Lorries unloading on double yellow lines outside a supermarket are making turning out of a nearby road an “accident waiting to happen”.

Paul Whiteman, who lives in St Pauls Place, just off the Hatfield Road, St Albans, has claimed that lorries arriving with deliveries for the Tesco Express store park on double yellow lines and leave him unable to see when turning right from his road.

He said: “It is always busy along there because of the Tesco and there is a mosque which holds prayers on a Friday.

“In the mornings when I leave to go to work about half seven to quarter to eight the lorries turn up to do their deliveries and park there and do their unloading.

“They pull up just outside it and park on the double yellow lines or across the parking spaces and sometimes there is another lorry on the opposite side of the road so when you come out of it you can’t see anything at all along the whole length of road to the right or any traffic coming.”

He added that although there was a back entrance to the store accessible from St Pauls Place, the lorries never used it as “there are usually too many cars and it is too tight for them”.

He went on: “The drivers see you struggling but none of them try to help you.

“Quite often I turn left and then go round the houses just because it is so dangerous turning right.

“They should either come round the back or they could have someone from the store stood at the end redirecting traffic.”

He added that a council traffic warden informed him that wardens were only required to ask a vehicle to move off double yellow lines if it was obstructing a pathway, which St Albans head of legal services, Mike Lovelady, disputed.

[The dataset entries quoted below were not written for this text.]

Computed values

TiBiAl2O6 (R3), Ru substituting for Ti, 1 in 4
functional: vdW-DF2
N(E) within ~0.4 eV of E_F: 0.247 states/eV per atom
spin polarization ratio near the Fermi energy: 62.38 %
total magnetic moment per cell: 2.004 μ_B
highest spin moment of any atom: 0.611 μ_B

CaMgIn (P31m, No. 157)
functional: r²SCAN-L
N(E) within ~0.4 eV of E_F: 0.578 states/eV per atom

Hf2O (Pnnm, No. 58)
functional: HSE06
N(E) within ~0.4 eV of E_F: 0.236 states/eV per atom

Ru4IrPtNi2Al8 (Fmm2, No. 42)
functional: r2SCAN
N(E) within ~0.4 eV of E_F: 0.254 states/eV per atom
mixing energy relative to Ru2PtNiAl4 and Ru2IrNiAl4 in the Pmm2 structure: 1.609 meV atom⁻¹

Sc2Ni4GaGe3 (P-4m2), Zn substituting for Ge (4-fold site), 1 in 12
functional: r2SCAN
N(E) within ~0.4 eV of E_F: 0.616 states/eV per atom

Hf3ZrN3 (R3m), As substituting for N (site 3 of 3), 1 in 12
functional: r²SCAN+rVV10
N(E) within ~0.4 eV of E_F: 0.404 states/eV per atom

MgGa12 (Im-3, No. 204), neutral Ga-on-Mg antisite defect, 52-atom host supercell
functional: HSE06
N(E) within ~0.4 eV of E_F: 0.356 states/eV per atom

Mn4C (Pm-3m), Si substituting for C, 1 in 7
functional: r²SCAN+rVV10
N(E) within ~0.4 eV of E_F: 0.736 states/eV per atom
spin polarization ratio near the Fermi energy: -39.68 %
total magnetic moment per cell: 99.58 μ_B
highest spin moment of any atom: 4.178 μ_B

ScTi3Fe8 (R3m, No. 160), Cr incorporated on the Fe sublattice (site 1 of 4), site fraction 1/24
functional: r2SCAN
remark: doubtful
N(E) within ~0.4 eV of E_F: 0.621 states/eV per atom
spin polarization ratio near the Fermi energy: -6.61 %
total magnetic moment per cell: 37.09 μ_B
highest spin moment of any atom: 2.576 μ_B

MnRh6SiAs3 (P-6m2, No. 187), neutral As-on-Rh antisite defect (4-fold site), 33-atom host supercell
functional: PBEsol
N(E) within ~0.4 eV of E_F: 0.495 states/eV per atom
spin polarization ratio near the Fermi energy: -12.74 %
total magnetic moment per cell: 12.83 μ_B
highest spin moment of any atom: 4.185 μ_B

Sr3YIr8 (Cm, No. 8), neutral vacancy on the Ir sublattice (site 3 of 4), 36-atom host supercell
functional: r²SCAN+SOC
N(E) within ~0.4 eV of E_F: 0.789 states/eV per atom

HfRh6Sn (P4/mmm, No. 123), Pb incorporated on the Sn sublattice, site fraction 1/4
functional: HSE06
N(E) within ~0.4 eV of E_F: 0.488 states/eV per atom

Ir4Pt4CuNi5 (P-1, No. 2)
functional: HSE06
N(E) within ~0.4 eV of E_F: 0.486 states/eV per atom
spin polarization ratio near the Fermi energy: -7.43 %
highest spin moment of any atom: 1.342 μ_B

MoRu5 (Amm2, No. 38), Nb incorporated on the Mo sublattice, site fraction 1/6
functional: PBEsol
N(E) within ~0.4 eV of E_F: 0.870 states/eV per atom

ordered FeGa0.5Al0.5 (Pm-3m, No. 221)
functional: HSE06
N(E) within ~0.4 eV of E_F: 0.270 states/eV per atom
spin polarization ratio near the Fermi energy: -38.35 %
highest spin moment of any atom: 2.715 μ_B

ZrAuAl2 (P4/mmm, No. 123), Pt incorporated on the Au sublattice, site fraction 1/8
functional: LDA
N(E) within ~0.4 eV of E_F: 0.405 states/eV per atom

Within r²SCAN+rVV10 shifted to the HSE06 gap, Rb3PaV2Te6 [C2/m] is found to have a n(589 nm, E ⊥ ab) of 2.56, a refractive index at 589 nm for light polarized along b of 3.22 and an a-axis refractive index at 589 nm of 3.23.
Within r²SCAN shifted to the HSE06 gap, AgSO4 [Pnma] is found to have an a-axis refractive index at 589 nm of 3.48, a refractive index at 589 nm for light polarized along b of 4.96 and a refractive index at 589 nm for light polarized along c of 3.65.
LiAc(CO3)2 [C2/c] was studied in r²SCAN shifted to the HSE06 gap, where its 589 nm refractive index for polarization 8° off the c-axis equals 1.60, its refractive index at 589 nm for light polarized along b equals 1.73 and its refractive index (589 nm, nearly ⊥ bc plane) equals 1.75.
NaZnScCl6 [P-31c] was studied in r²SCAN+rVV10 shifted to the HSE06 gap, where its refractive index at 589 nm (E ⊥ c) equals 1.83 and its refractive index at 589 nm for light polarized along c equals 1.80.
Within r²SCAN+rVV10 shifted to the HSE06 gap, LiBaP [P$\bar{6}$m2, hexagonal] is found to have a refractive index at 589 nm (E ⊥ c) of 3.28 and a refractive index at 589 nm for light polarized along c of 3.41.
Within r²SCAN shifted to the HSE06 gap, Ca$_2$NpO$_5$ [Cmcm, orthorhombic] is found to have an a-axis refractive index at 589 nm of 1.86, a refractive index at 589 nm for light polarized along b of 1.89 and a refractive index at 589 nm for light polarized along c of 1.95.
Cs$_4$PuO$_5$ [I4, tetragonal] was studied in r²SCAN+rVV10 shifted to the HSE06 gap, where its refractive index at 589 nm (E ⊥ c) equals 1.93 and its refractive index at 589 nm for light polarized along c equals 1.85.
Within r²SCAN+rVV10 shifted to the HSE06 gap, Cs$_2$Sn$_2$Se$_3$ [P$\bar{1}$, triclinic] is found to have a refractive index for 589 nm light polarised at an angle of 39° to the b-axis of 2.58, a 589 nm refractive index along an indicatrix axis inclined at 26° to a of 3.17 and a 589 nm refractive index for polarization 18° off the c-axis of 3.56.
Co$_3$Mn$_3$Nb$_2$O$_{16}$ [P1, triclinic] was studied in r²SCAN+U shifted to the HSE06 gap, where its refractive index at 589 nm nearly normal to the ab plane equals 2.59, its refractive index for 589 nm light polarised at an angle of 8° to the b-axis equals 2.69 and its refractive index (589 nm, nearly ⊥ bc plane) equals 2.77.
Li4PtHfO6 [C2] was studied in r²SCAN shifted to the HSE06 gap, where its n(589 nm, E ⊥ ab) equals 2.06, its a-axis refractive index at 589 nm equals 2.16 and its refractive index at 589 nm for light polarized along b equals 2.16.
Fr$_2$AmCl$_8$ [C2/m, monoclinic] was studied in r²SCAN+rVV10 shifted to the HSE06 gap, where its refractive index for 589 nm light polarised at an angle of 31° to the b-axis equals 1.85, its 589 nm refractive index for polarization 32° off the c-axis equals 1.87 and its 589 nm refractive index along an indicatrix axis inclined at 34° to a equals 2.29.
Within r²SCAN shifted to the HSE06 gap, RbBiO3 [R-3] is found to have a refractive index at 589 nm (E ⊥ c) of 2.09 and a refractive index at 589 nm for light polarized along c of 2.00.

First-principles data

According to r²SCAN+rVV10, a vacuum-separated HfO$_{2}$ (101) slab containing 8 cation planes and constructed from the non-centrosymmetric orthorhombic structure (space group Pca2_1) (polar axis c, at +1.5% biaxial strain, with 1 × (OH⁻ added on the positive face and H⁺ added on the negative face) per 37 Å² cell) (remark: not checked against measurements) has a surface energy (mean of both faces, relative to the equally strained crystal and free H2O at 0 K) of 1.58 J/m2, an energy relative to the bulk monoclinic (P21/c) phase without strain and free H2O at 0 K of 526.2 meV per cation, an energy of the equally strained crystal that it was cut from relative to the bulk monoclinic (P21/c) phase without strain of 63.3 meV per cation and an energy change from the bare film (per pair of charges put on the faces, taking up H2O, negative if favorable) of -3.227 eV.
According to r²SCAN on r²SCAN+rVV10 geometries, a vacuum-separated Hf$_{0.5}$Zr$_{0.5}$O$_{2}$ (100) slab containing 2 cation planes and constructed from the non-centrosymmetric orthorhombic structure (space group Pca2_1) (polar axis c, Hf and Zr in alternate planes, with 2 × (O replaced by 2 F) on each face per 26 Å² cell) (remark: not checked against measurements) has a surface energy (mean of both faces, relative to the crystal and free HF and H2O at 0 K) of -1.24 J/m2, an energy relative to the bulk monoclinic (P21/c) phase and free HF and H2O at 0 K of -930.4 meV per cation, an energy of the crystal that it was cut from relative to the bulk monoclinic (P21/c) phase of 54.6 meV per cation and a vacuum level at the polarization's positive face minus that at its negative face of 0.07 eV.
At the HSE06 on r²SCAN+rVV10 geometries level, a vacuum-separated ZrO$_{2}$ (010) slab containing 6 cation planes and constructed from the non-centrosymmetric orthorhombic structure (space group Pca2_1) (polar axis c, with 1 × (O replaced by NH) on each face per 27 Å² cell) (remark: not checked against measurements) shows a surface energy (mean of both faces, relative to the crystal and free NH3 and H2O at 0 K) of 2.45 J/m2, an energy relative to the bulk monoclinic (P21/c) phase and free NH3 and H2O at 0 K of 746.6 meV per cation, an energy of the crystal that it was cut from relative to the bulk monoclinic (P21/c) phase of 62.7 meV per cation and an energy change from the bare film (per O replaced by NH, taking up NH3 and giving off H2O, negative if favorable) of 1.183 eV.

Calculations on Sr2Zn3Al [Cm] with PBEsol yield a v_L (polycrystal) of 3.913 km s⁻¹, a polycrystalline transverse sound velocity of 2.210 km s⁻¹ and a Debye temperature derived from elastic moduli of 256.8 K. Calculations on Cd2PbSTe2 [P3m1, #156] with DD-RSH-CAM yield a calculated E_g (direct) of 2.188 eV.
Computed values

1. SrTiO$_3$ (STO) (R-3, rhombohedral), (11-20) slab, 10.7 Å film: HSE06 hybrid DFT calculated minimum vertical band gap 5.242 eV; vs expt.: bulk SrTiO3 (cubic perovskite, Pm-3m): smallest direct gap = 3.77 eV (single crystal, 300 K, spectroscopic ellipsometry)
2. Ag3 Co5 (P3m1, trigonal): HSE06 hybrid DFT ΔH$_f$ 0.08 eV atom⁻¹
3. InGa3P2As2 (Amm2), S substituting for As, 1 in 8: mBEEF (remark: doubtful: it includes the strain energy of another functional's geometry) substitution energy 0.53 eV
4. Be1 H1 Sb1 Sr1 (P3m1, trigonal), substitutional Sn on the Sb site, 1 in 9: r2SCAN meta-GGA cell parameter a 4.258 Å, lattice parameter c 4.889 Å, ⟨d$_{NN}$⟩ (dopant site, 3-fold coordination) 2.522 Å, volumetric strain based on volume per atom 0.108 %
5. Al8 Cr4 La1 (C2/m, monoclinic), substitutional Pb on the Al site (14-fold site), 1 in 16: mBEEF (remark: doubtful) density of states N(E) averaged over approximately E$_F$ ± 0.4 eV 0.493 states/eV per atom, near-E$_F$ spin polarization -0.51 %, total magnetic moment per cell 0.218 μ_B, largest on-site spin moment 2.905 μ_B
6. Ga1 In1 Se3 (P2$_1$/m, monoclinic): DFT-LDA calculated minimum vertical band gap 0.503 eV
7. delafossite ScCuO$_2$ (R-3m, rhombohedral), (11-20) slab, 4.8 Å film: vdW-DF3-opt2 calculated electronic band gap 1.95 eV; vs expt.: bulk ScCuO2 (3-layer polytype, R-3m): optical gap = 3.88 eV (powder, UV-vis absorption spectra)
8. Ag5 F8 K3 (Amm2, orthorhombic): r2SCAN meta-GGA volume 15.8 A^3/atom
9. Ag1 As5 Ba8 (I-4, tetragonal), neutral Ag on the As site (site 2 of 2), 28-atom cell: r2SCAN meta-GGA total magnetic moment per cell 2 μ_B, largest on-site spin moment 0.162 μ_B
10. Tl$_2$GeF$_6$ (thallium hexafluorogermanate) (Fm-3m, cubic), (1 1 0) slab, 12.0 Å film: r2SCAN meta-GGA average nearest-neighbor distance ⟨d$_{NN}$⟩ 2.054 Å, film thickness t from the outermost nuclear positions 11.36 Å, shortest nearest-neighbor distance 1.794 Å
11. Al2 Ga1 P3 (P31m, trigonal), (10-10) slab, 11.6 Å film: r2SCAN meta-GGA surface energy σ 0.87 J/m2
12. Mg2PdO4 (Imma), neutral Mg vacancy (4-fold site), 56-atom cell: DFT (PBEsol) (remark: doubtful: the moment doesn't fit the electron count, so bands are partly filled on this k-mesh) calculated maximum bandgap in the neighbourhood of the Fermi energy 0.553 eV, calculated E$_{LUMO}$ − E$_{HOMO}$ 0.000 eV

Simulation summary

Within r2SCAN, F on O's site in InGaZnO4 (P2/m) (Ga and Zn ordered in rows, charge +1, on the O site with 1 Zn at 1.98 Å and 3 In at 2.15 to 2.17 Å) is found to have a Bader effective charge of an individual Zn atom at a distance of 2.2 Å from the defect center of 1.34 e, an average net Bader charge of 3 indium atoms at a distance of 2.3 Å from the defect centre of 1.95 e, an average net Bader charge of 3 oxygen atoms at a distance of 2.8 Å from the defect centre of -1.28 e, a Bader effective charge of an individual O atom at a distance of 2.9 Å from the defect center of -1.30 e, an average net Bader charge of 2 oxygen atoms at a distance of 3.0 Å from the defect centre of -1.30 e and an average net Bader charge of 5 oxygen atoms at a distance of 3.3 Å from the defect centre of -1.29 e.

The Ag_Zn–V_O complex in ZnO (charge -1, atom: Zn with 3 O at 2.00 to 2.02 Å and 1 Ag at 2.55 Å, 1.8 Å from the defect) was studied in r2SCAN, where its Zn Bader charge q (ground state) equals 1.00 e and its change in Zn Bader charge relative to the perfect crystal equals -0.27 e.

one Zn atom on free-standing graphene with a six-atom hole (one ring) whose 6 rim atoms are replaced by N (where it lands) was studied in r2SCAN+rVV10, where its QTAIM charge of Zn equals 1.23 e, its m_Hirshfeld(Zn) equals 0.00 μB, its total spin magnetic moment equals 0 μB and its d_min(Zn–N) equals 1.96 Å.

{"compound": "B19 MoPt", "method": "r²SCAN", "solar-weighted absorptance of a planar surface [%]": 38, "plasmonic figure of merit −ε′/ε″ at 633 nm": 0.00, "power reflection coefficient at 633 nm [%]": 57, "T_vis (daylight, 10 nm thick film) [%]": 13}
{"compound": "Tl7Se", "space_group": "P4/mmm, tetragonal", "method": "r²SCAN", "net magnetic moment μ [μ_B/atom]": 0.00}
{"compound": "KMgSb", "space_group": "P4/nmm, tetragonal", "method": "r2SCAN+rVV10", "formation energy per atom [eV/atom]": -0.74}
{"compound": "Y2SiBr", "space_group": "P6_3/mmc, hexagonal", "method": "r²SCAN", "net magnetic moment μ [μ_B/atom]": 0.00}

Computed values

bare, unpassivated (001) surface of the C54 polymorph of TiSi$_2$, surface Ti atom (bonded to 8 Si, and to C of the adsorbate; level with the adsorbate-free surface's top heavy atom) beside reacted SiHMe3 (split into C3H9Si (on Si and Ti) and H (on Si and Ti)), coverage 0.64 per nm²
functional: r2SCAN+rVV10
remark: the thin slab distorts; the surface is metastable, as it has a lower form; other products may be lower
distance from Ti to its nearest bonded Si neighbour: 2.56 Å
largest bond length d(Ti–Si): 2.87 Å
titanium–carbon bond distance to the adsorbate: 2.60 Å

First-principles data

Within PBEsol, a 2D sheet of NiClI (under an in-plane biaxial strain of +1.2%) is found to have a mean normal membrane stress (tension positive) of 0.615 N/m.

At the MACE-MPA-0 (machine-learned potential) level, face-centered cubic elemental tin shows an incompressibility of 51 GPa. When Sn (β, I41/amd) is measured, the bulk modulus is 58.2 GPa (293 K).

At the vdW-DF2 level, fcc iridium shows an incompressibility of 244 GPa. In the lab, it shows a bulk modulus of 339 GPa (fcc, high-pressure powder XRD).

According to SevenNet-0 (machine-learned potential), CuNiAl3 (P3m1) has an incompressibility of 127 GPa.

At the GGA-PBE level, LuPd3 (Pm-3m) shows an incompressibility of 135 GPa.

According to PET-OMat-S (machine-learned potential), trigonal Mn2CaS3 (#164) has an incompressibility of 65 GPa.

According to PET-OMAD-S (machine-learned potential), monoclinic LiPSe2 (#9) has an incompressibility of 23 GPa.

At the r²SCAN level, monoclinic HgCdTe2 (#8) shows an incompressibility of 40 GPa.

At the r²SCAN level, YPdIn (F-43m) shows an incompressibility of 81 GPa.

According to GGA-PBEsol, tetragonal Zn2SeS (#115) has an incompressibility of 71 GPa.

At the Stillinger-Weber (force field) level, trigonal Cd6S3Se2Te (#157) shows an incompressibility of 55 GPa.

At the GGA-PBE level, cubic BiTiBaNaO6 (#216) shows an incompressibility of 133 GPa.

At the MACE-MPA-0 (machine-learned potential) level, hexagonal Lu2Si3O9 (#193) shows an incompressibility of 137 GPa.

According to CHGNet 0.3.0 (machine-learned potential), alpha-quartz silicon(IV) oxide (#154) has an incompressibility of 44 GPa. Experimentally, it has a bulk modulus of 37.8 GPa (quartz).

At the PET-OMat-S (machine-learned potential) level, rhombohedral Fe3PdIr3 (#146) shows an incompressibility of 191 GPa.

At the GFN1-xTB (tight binding) level, trigonal Sn5Si3 (#156) shows an incompressibility of 64 GPa.

At the GGA-PBE level, PbTiO3 (Pm-3m) (on the lattice of BaTiO3) shows an incompressibility of 141 GPa. In the lab, unstrained PbTiO3 (tetragonal perovskite, P4mm) shows a bulk modulus of 85.7 GPa (X-ray diffraction).

At the MACE-MPA-0 (machine-learned potential) level, orthorhombic Ni5PdFeMn (#38) shows an incompressibility of 190 GPa.

According to MACE-MPA-0 (machine-learned potential), tetragonal Cu2AlTi (#99) has an incompressibility of 127 GPa.

According to GGA-PBEsol, cubic perovskite CsCdF3 (Pm-3m) has an incompressibility of 64 GPa. In the lab, it shows a bulk modulus of 63.31 GPa (cubic perovskite, 298 K, adiabatic, from single-crystal elastic constants, ultrasonic pulse).

According to GGA-PBE, fcc aluminium has an incompressibility of 79 GPa. As measured, it has a bulk modulus of 75 GPa (293 K).

At the r2SCAN+D3(BJ) level, monoclinic H4MgZnO4 (#12) shows an incompressibility of 64 GPa.

According to PW91, diamond cubic Si (Fd-3m) has an incompressibility of 89 GPa. Measurements on it find a bulk modulus of 97.8 GPa.

According to GGA-PBE, cubic hafnium(IV) oxide has an incompressibility of 246 GPa. Experiment gives HfO2 (PbCl2 type, Pnma) a bulk modulus of 340 GPa.

At the PET-OMat-S (machine-learned potential) level, orthorhombic Bi2Cu3Ag3 (#25) shows an incompressibility of 74 GPa.

At the r²SCAN level, L10 PtPd shows an incompressibility of 232 GPa.

According to PET-OMat-S (machine-learned potential), orthorhombic Sn2Zn3Pt3 (#25) has an incompressibility of 91 GPa.

According to PET-OMat-S (machine-learned potential), monoclinic Ni2CoRuSi8 (#10) has an incompressibility of 160 GPa.

At the SevenNet-l3i5 (machine-learned potential) level, tetragonal VScSi2S2 (#99) shows an incompressibility of 94 GPa.

At the revPBE level, Co (Fm-3m) shows an incompressibility of 198 GPa. Experiment gives it a bulk modulus of 187 GPa (fcc).

According to r²SCAN, B1 magnesium selenide has an incompressibility of 66 GPa. Experiment gives it a bulk modulus of 62.8 GPa (powder, energy-dispersive X-ray diffraction under pressure).

According to PET-OMat-S (machine-learned potential), NbTaN2 (P-6m2) has an incompressibility of 332 GPa.

At the r²SCAN level, cubic W3In (#225) shows an incompressibility of 257 GPa.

- Mo(110) (bare) against a-Si3N4 terminated by NH2 at 4.3 per nm² and NH at 4.3 per nm², initial uptake of Mo(CO)6 after the inhibitor bis(dimethylamino)dimethylsilane (100 Pa; a full layer wherever it stays), at 10 Pa precursor: transition-state theory on r²SCAN+rVV10 (no better than guessing on published processes) (remark: this method missed its lab check on sticking probabilities; first steps on ideal surfaces, not a film's selectivity; one patch of a glass that a learned potential made; the slab has a lower form; this approach missed its lab check on selectivity; uptake on Mo(110) is rough) log10 of the uptake rate on Mo(110) over that on Si3N4 (150 °C) 2.3, log10 of the uptake rate on Mo(110) over that on Si3N4 (250 °C) 1.6, log10 of the uptake rate on Mo(110) over that on Si3N4 (350 °C) 1.1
Task: estimate the r²SCAN+rVV10 result for H2S at the H-terminated 4H-SiC(0001) surface, one H atom per topmost Si (adsorbed without dissociation, 1.02/nm²).
Answer: deformation energy of the surface 0.00 eV, deformation energy of the adsorbate 0.00 eV, interaction energy of the deformed adsorbate and surface -0.11 eV, nonlocal dispersion term of the adsorption energy -0.09 eV, zero-point energy change on adsorption 0.02 eV and highest harmonic wavenumber of the adsorbate 2705 cm-1

Task: estimate the r²SCAN+rVV10 result for clean RuAl(110) with adsorbed CF3 (adsorbed without dissociation, 1.00/nm²) (remark: at best metastable, as a reacted form is lower in r2SCAN+rVV10).
Answer: deformation energy of the surface 0.10 eV, deformation energy of the adsorbate 0.65 eV, interaction energy of the deformed adsorbate and surface -3.08 eV, nonlocal dispersion term of the adsorption energy -0.23 eV, zero-point energy change on adsorption 0.00 eV and highest harmonic wavenumber of the adsorbate 1052 cm-1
DFT results

Ti2W in I4/mmm (-1.5% biaxial strain in the (001) plane) was studied in SevenNet-0 (machine-learned potential), where its elastic strain energy equals 4.117 meV atom⁻¹ and its ⟨σ_∥⟩ (tension positive) equals -2.734 GPa.
Within PBEsol+D3(BJ), BeZn2STe2 in P63mc (+3% biaxial strain in the (11-20) plane) is found to have an elastic strain energy of 15.79 meV atom⁻¹ and a ⟨σ_∥⟩ (tension positive) of 3.784 GPa.
Within r2SCAN, LiTaIrAl in F-43m (+3% biaxial strain in the (001) plane) is found to have an elastic strain energy of 21.89 meV atom⁻¹ and a ⟨σ_∥⟩ (tension positive) of 7.972 GPa.
Zn3Al in C2/m (-2% biaxial strain in the (010) plane) was studied in HISS (remark: doubtful: the k-mesh, or the interpolation on it, may be too coarse), where its elastic strain energy equals 2.028 meV atom⁻¹ and its ⟨σ_∥⟩ (tension positive) equals -1.076 GPa.
Within MS-PBEl, chalcopyrite CuBSe2 in I-42d (-1.5% uniaxial strain along [110]) is found to have an elastic strain energy of 2.062 meV atom⁻¹ and a uniaxial stress (+ tensile, − compressive) of -2.226 GPa.
YBi3O4Se2 in Amm2 (+0.5% biaxial strain in the (001) plane) was studied in PET-MAD-S 1.6 (machine-learned potential), where its elastic strain energy equals 0.597 meV atom⁻¹ and its ⟨σ_∥⟩ (tension positive) equals 1.032 GPa.
ZnSnSb2 in I-42d (-3% uniaxial strain along [110]) was studied in SOGGA, where its elastic strain energy equals 5.942 meV atom⁻¹ and its uniaxial stress (+ tensile, − compressive) equals -2.115 GPa.
ScGa2AlN4 in Amm2 (+1.5% uniaxial strain along [100], other dimensions held) was studied in mBEEF, where its elastic strain energy equals 2.702 meV atom⁻¹ and its uniaxial stress (+ tensile, − compressive) equals 5.295 GPa.
Within r2SCAN, B-type Y2O3 (+2.25% uniaxial strain along [100], other dimensions held) is found to have an elastic strain energy of 4.265 meV atom⁻¹ and a uniaxial stress (+ tensile, − compressive) of 4.331 GPa.
orthorhombic tridymite (SiO2) in C2221 (+0.8% uniaxial strain along [100]) was studied in PBEsol, where its elastic strain energy equals 0.165 meV atom⁻¹ and its uniaxial stress (+ tensile, − compressive) equals 0.450 GPa.
Within r2SCAN+D3(BJ), LaH2I in R-3m (+4.5% shear strain between [11-20] and [1-100]) is found to have an elastic strain energy of 4.895 meV atom⁻¹ and a shear stress of 1.678 GPa.
CsVOBrCl3 in P1 (-2% biaxial strain in the (100) plane) was studied in OFR2, where its elastic strain energy equals 1.482 meV atom⁻¹ and its ⟨σ_∥⟩ (tension positive) equals -0.391 GPa.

SnGeSi (space group Imm2) was studied in r²SCAN, where its electronic density of states near the Fermi level (within about 0.2 eV) equals 0.049 states/eV per atom.

Within WC, a (100) film of Pd2Ni3 (about 7 Å thick ({211} on the underlying cubic axes), with Au for the outermost Pd) is found to have a calculated electronic band gap of 0.00 eV.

First-principles data

crystal	space group	system	functional	remark	result	measured
GaLiSSe	I212121	+1.5% isotropic strain within the (001) plane	HSEsol	-	lowest zone-centre optic mode frequency (negative when imaginary) 89.82 cm⁻¹	-
Ag3AuSn2	P-3m1	-	HSE	-	ΔEf 0.1 eV atom⁻¹	-
LaOBr (lanthanum oxide bromide)	P4/nmm	under 1 GPa	r²SCAN	-	volume 21 Å3/atom	LaOBr (P4/nmm) at ambient pressure: volume = 21.07 Å³/atom (diffraction)
MgCd2ZnSe4	Amm2	-	r²SCAN	-	calculated energy band gap 1.6 eV	-
ReRh2	Immm	-	r2SCAN-L	-	volume 14 Å3/atom	-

He said: “Parking wardens working on behalf of the council do have not have enforcement powers in relation to obstruction of the path or road.

“Where residents are concerned about the activity causing an obstruction to pedestrians or road users, they can report the matter to the police.”

He added that under parking regulations, vehicles were allowed to load and unload on single and double yellow lines “provided no obstruction is caused, the unloading and loading is continuous and visible, the time taken is appropriate for the items being delivered or collected, and the vehicle is removed once this activity is completed”.

A spokesman for Tesco said: “We have asked all the lorries that serve our Hatfield Road store to call ahead before they arrive to make sure there is space to deliver.

“We are also reviewing our delivery risk assessment to make sure all our drivers adopt the right route.”